Her good-natured combination of cute dudes and democracy — “two of my favorite things,” Ntini-Jacobson said — is rooted in a need to lighten the national political mood. A former consultant for African businesses, she became an active tweeter during the uniquely crucial 2020 election cycle, when “we were all hyper-focused on beating [then-president Donald] Trump, everyone was in a negative head space, and there was a cloud over politics.” An immigrant from South Africa, she said there was “a palpable existential fear. I would walk around with all my papers, just in case.”
But with the election of the Biden-Harris ticket, Ntini-Jacobson felt “all this euphoria, a weight lifted off” that wasn’t reflected on Twitter in general. “I made the conscious decision that my account was going to be an account of joy and celebration that supported the administration every way I could, with humor.”
She did that with Qondi, with the pop culture zeal of a K-pop or Taylor Swift fan and the democracy-boosting knowledge of the internationally politically savvy professional she is.
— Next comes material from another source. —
We ran r2SCAN on Mg2SiSe4 in Pnma (at 300 K) and found that its 3rd-order/2nd-order force ratio in percent for thermal displacements with classical statistics is 18, its percentage contribution of four-phonon processes to the scattering of heat-carrying phonons is 6 and its wave-like tunneling share of κ$_{L}$ in percent is 8. When MgZnO$_{2}$ in Pna2$_{1}$, No. 33 (temperature: 300 K) is calculated with r2SCAN, the 3rd-order/2nd-order force ratio in percent for thermal displacements with classical statistics is 20, the percentage contribution of four-phonon processes to the scattering of heat-carrying phonons is 5 and the wave-like tunneling share of κ$_{L}$ in percent is 1. When Ca$_{3}$Ga$_{2}$N$_{4}$ in C2/m, No. 12 (temperature: 600 K) is calculated with r2SCAN, the 3rd-order/2nd-order force ratio in percent for thermal displacements with classical statistics is 24, the percentage contribution of four-phonon processes to the scattering of heat-carrying phonons is 8 and the wave-like tunneling share of κ$_{L}$ in percent is 10. We ran r²SCAN+U on La3Ni2O7 in Cmcm (at 300 K) and found that its 3rd-order/2nd-order force ratio in percent for thermal displacements with classical statistics is 18, its percentage contribution of four-phonon processes to the scattering of heat-carrying phonons is 18 and its wave-like tunneling share of κ$_{L}$ in percent is 35. We ran r²SCAN+rVV10 on Cs$_{2}$MnTe$_{2}$ in Ibam, No. 72 (temperature: 300 K) and found that its 3rd-order/2nd-order force ratio in percent for thermal displacements with classical statistics is 27, its percentage contribution of four-phonon processes to the scattering of heat-carrying phonons is 12 and its wave-like tunneling share of κ$_{L}$ in percent is 11. We ran r2SCAN on NaCl-type MnN (temperature: 600 K) and found that its 3rd-order/2nd-order force ratio in percent for thermal displacements with classical statistics is 24, its percentage contribution of four-phonon processes to the scattering of heat-carrying phonons is 11 and its wave-like tunneling share of κ$_{L}$ in percent is 2. When MnSn(PO$_{4}$)$_{2}$ in P2$_{1}$/m, No. 11 (temperature: 300 K) is calculated with r²SCAN+U, the 3rd-order/2nd-order force ratio in percent for thermal displacements with classical statistics is 13, the percentage contribution of four-phonon processes to the scattering of heat-carrying phonons is 8 and the wave-like tunneling share of κ$_{L}$ in percent is 5. When MnPS$_{4}$ in C2/m, No. 12 (temperature: 300 K) is calculated with r²SCAN+rVV10, the 3rd-order/2nd-order force ratio in percent for thermal displacements with classical statistics is 16, the percentage contribution of four-phonon processes to the scattering of heat-carrying phonons is 6 and the wave-like tunneling share of κ$_{L}$ in percent is 1. We ran r2SCAN on K$_{2}$HfF$_{6}$ in C2/c, No. 15 (temperature: 300 K) and found that its 3rd-order/2nd-order force ratio in percent for thermal displacements with classical statistics is 18, its percentage contribution of four-phonon processes to the scattering of heat-carrying phonons is 19 and its wave-like tunneling share of κ$_{L}$ in percent is 33. When Ca$_{2}$Nb$_{2}$O$_{7}$ in P2$_{1}$, No. 4 (temperature: 600 K) is calculated with r2SCAN, the 3rd-order/2nd-order force ratio in percent for thermal displacements with classical statistics is 21, the percentage contribution of four-phonon processes to the scattering of heat-carrying phonons is 12 and the wave-like tunneling share of κ$_{L}$ in percent is 59. We ran r²SCAN+U on ZnNi9O10 in P-1 (at 600 K) and found that its 3rd-order/2nd-order force ratio in percent for thermal displacements with classical statistics is 24 and its percentage contribution of four-phonon processes to the scattering of heat-carrying phonons is 13. We ran r2SCAN on LaTaO4 in C2/c (at 300 K) and found that its 3rd-order/2nd-order force ratio in percent for thermal displacements with classical statistics is 14, its percentage contribution of four-phonon processes to the scattering of heat-carrying phonons is 9 and its wave-like tunneling share of κ$_{L}$ in percent is 11. We ran r2SCAN on PtSiSb in P2$_{1}$/c, No. 14 (temperature: 600 K) and found that its 3rd-order/2nd-order force ratio in percent for thermal displacements with classical statistics is 20, its percentage contribution of four-phonon processes to the scattering of heat-carrying phonons is 7 and its wave-like tunneling share of κ$_{L}$ in percent is 1. When ScCoAl$_{5}$ in P4/mmm, No. 123 (temperature: 600 K) is calculated with r2SCAN, the 3rd-order/2nd-order force ratio in percent for thermal displacements with classical statistics is 19, the percentage contribution of four-phonon processes to the scattering of heat-carrying phonons is 10 and the wave-like tunneling share of κ$_{L}$ in percent is 4. We ran r2SCAN on CuScOTe in P4/nmm (at 300 K) and found that its 3rd-order/2nd-order force ratio in percent for thermal displacements with classical statistics is 19, its percentage contribution of four-phonon processes to the scattering of heat-carrying phonons is 13 and its wave-like tunneling share of κ$_{L}$ in percent is 11. When Er$_{3}$NiGaS$_{7}$ in P6$_{3}$, No. 173 (temperature: 600 K) is calculated with r2SCAN, the 3rd-order/2nd-order force ratio in percent for thermal displacements with classical statistics is 25, the percentage contribution of four-phonon processes to the scattering of heat-carrying phonons is 10 and the wave-like tunneling share of κ$_{L}$ in percent is 27. We ran r2SCAN on MgAl$_{2}$TeS$_{6}$ in C2/c, No. 15 (temperature: 600 K) and found that its 3rd-order/2nd-order force ratio in percent for thermal displacements with classical statistics is 25, its percentage contribution of four-phonon processes to the scattering of heat-carrying phonons is 17 and its wave-like tunneling share of κ$_{L}$ in percent is 22. When NiPtF$_{6}$ in P$\bar{3}$1c, No. 163 (temperature: 600 K) is calculated with r²SCAN+U, the 3rd-order/2nd-order force ratio in percent for thermal displacements with classical statistics is 23, the percentage contribution of four-phonon processes to the scattering of heat-carrying phonons is 14 and the wave-like tunneling share of κ$_{L}$ in percent is 13. We ran r²SCAN+U on BaCo$_{2}$(PO$_{4}$)$_{2}$ in R$\bar{3}$, No. 148 (temperature: 600 K) and found that its 3rd-order/2nd-order force ratio in percent for thermal displacements with classical statistics is 19, its percentage contribution of four-phonon processes to the scattering of heat-carrying phonons is 16 and its wave-like tunneling share of κ$_{L}$ in percent is 19. When Ba$_{2}$NiUO$_{6}$ in Fm$\bar{3}$m, No. 225 (temperature: 300 K) is calculated with r²SCAN+U, the 3rd-order/2nd-order force ratio in percent for thermal displacements with classical statistics is 14, the percentage contribution of four-phonon processes to the scattering of heat-carrying phonons is 13 and the wave-like tunneling share of κ$_{L}$ in percent is 8. When MgPt$_{3}$O$_{6}$ in Cmmm, No. 65 (temperature: 300 K) is calculated with r2SCAN, the 3rd-order/2nd-order force ratio in percent for thermal displacements with classical statistics is 12, the percentage contribution of four-phonon processes to the scattering of heat-carrying phonons is 7 and the wave-like tunneling share of κ$_{L}$ in percent is 1. When MgZnSe$_{2}$ in Pmc2$_{1}$, No. 26 (temperature: 300 K) is calculated with r²SCAN+rVV10, the 3rd-order/2nd-order force ratio in percent for thermal displacements with classical statistics is 22, the percentage contribution of four-phonon processes to the scattering of heat-carrying phonons is 17 and the wave-like tunneling share of κ$_{L}$ in percent is 1. When Nd2MoO6 in I41/acd (at 300 K) is calculated with r2SCAN, the 3rd-order/2nd-order force ratio in percent for thermal displacements with classical statistics is 14, the percentage contribution of four-phonon processes to the scattering of heat-carrying phonons is 6 and the wave-like tunneling share of κ$_{L}$ in percent is 18. We ran r2SCAN on Mg4V2O9 in P-3c1 (at 600 K) and found that its 3rd-order/2nd-order force ratio in percent for thermal displacements with classical statistics is 21, its percentage contribution of four-phonon processes to the scattering of heat-carrying phonons is 24 and its wave-like tunneling share of κ$_{L}$ in percent is 43. We ran r²SCAN+rVV10 on NaTlAc$_{2}$Te$_{4}$ in P2/m, No. 10 (temperature: 300 K) and found that its 3rd-order/2nd-order force ratio in percent for thermal displacements with classical statistics is 22, its percentage contribution of four-phonon processes to the scattering of heat-carrying phonons is 14 and its wave-like tunneling share of κ$_{L}$ in percent is 10. We ran r²SCAN+rVV10 on Ca$_{3}$BiTe in Cmce, No. 64 (temperature: 600 K) and found that its 3rd-order/2nd-order force ratio in percent for thermal displacements with classical statistics is 27, its percentage contribution of four-phonon processes to the scattering of heat-carrying phonons is 9 and its wave-like tunneling share of κ$_{L}$ in percent is 27. When BaSr$_{2}$Si$_{3}$O$_{9}$ in P$\bar{1}$, No. 2 (temperature: 300 K) is calculated with r2SCAN, the 3rd-order/2nd-order force ratio in percent for thermal displacements with classical statistics is 14, the percentage contribution of four-phonon processes to the scattering of heat-carrying phonons is 11 and the wave-like tunneling share of κ$_{L}$ in percent is 21. When LaCoB$_{3}$O$_{7}$ in Cmme, No. 67 (temperature: 600 K) is calculated with r²SCAN+U, the 3rd-order/2nd-order force ratio in percent for thermal displacements with classical statistics is 16, the percentage contribution of four-phonon processes to the scattering of heat-carrying phonons is 11 and the wave-like tunneling share of κ$_{L}$ in percent is 18. We ran r2SCAN on InO in I4/mmm, No. 139 (temperature: 600 K) and found that its 3rd-order/2nd-order force ratio in percent for thermal displacements with classical statistics is 25, its percentage contribution of four-phonon processes to the scattering of heat-carrying phonons is 12 and its wave-like tunneling share of κ$_{L}$ in percent is 3. When Sr$_{2}$Mn$_{3}$Sb$_{2}$O$_{2}$ in I4/mmm, No. 139 (temperature: 300 K) is calculated with r2SCAN, the 3rd-order/2nd-order force ratio in percent for thermal displacements with classical statistics is 20, the percentage contribution of four-phonon processes to the scattering of heat-carrying phonons is 10 and the wave-like tunneling share of κ$_{L}$ in percent is 5. When Ba$_{2}$CaUO$_{6}$ in P2$_{1}$/c, No. 14 (temperature: 300 K) is calculated with r2SCAN, the 3rd-order/2nd-order force ratio in percent for thermal displacements with classical statistics is 14, the percentage contribution of four-phonon processes to the scattering of heat-carrying phonons is 22 and the wave-like tunneling share of κ$_{L}$ in percent is 24. When Mn$_{2}$TiO$_{6}$ in P$\bar{3}$1m, No. 162 (temperature: 300 K) is calculated with r²SCAN+U, the 3rd-order/2nd-order force ratio in percent for thermal displacements with classical statistics is 12, the percentage contribution of four-phonon processes to the scattering of heat-carrying phonons is 5 and the wave-like tunneling share of κ$_{L}$ in percent is 2.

Starting with her so-called thirst tweets about Ossoff, and then with Warnock and others, she has raised more than $31,000 for Warnock’s campaign.
Dunn, a former James Madison University football player, makes it clear that any endorsement of candidates is done as an individual and not as a representative of the Capitol Police. “I’m a normal dude. There are people who didn’t know that until Jan. 7. I’m a private person who was thrust into the public eye.”
He acknowledges that he’s been able to do some good not only because of his good acts but his good looks. “I’m completely humble about it, but I do get a little self-gratification out of it,” said Dunn, who was awarded the Congressional Gold Medal by President Joe Biden. “My love language is words of affirmation, so imagine me reading all that stuff! I’m like a kid in a candy store. I do like using my platform for good, and people are listening,” he said. “It says something of substance that is meaningful. I have a civic duty.”
Dunn shares the sense of duty with Ntini-Jacobson, who I interviewed as a freelancer for a Washington Post parenting story right before joining The Baltimore Banner. She wants you to know that this is all in good fun, and that while she appreciates the obvious attractiveness of the “bae tier” public servants and celebrities she fetes online, she thirsts more after justice and democracy. “It’s about how hot they are and also about the good work they do,” she said.
Dunn confirms that as much as this recognition tickles him, that good work is what inspires him, even when things get rough. He frames his job not as defending the views of the individual people who may or may not uphold that concept, he said, but of the ethics and ideals this country holds and that he swore to uphold.
“All of these people are just one person. I look at it that they are representing people who don’t have a voice,” he said. “These members? They’ll be gone. But that seat of democracy will always stay.”
And to quote Paris Hilton: That’s hot.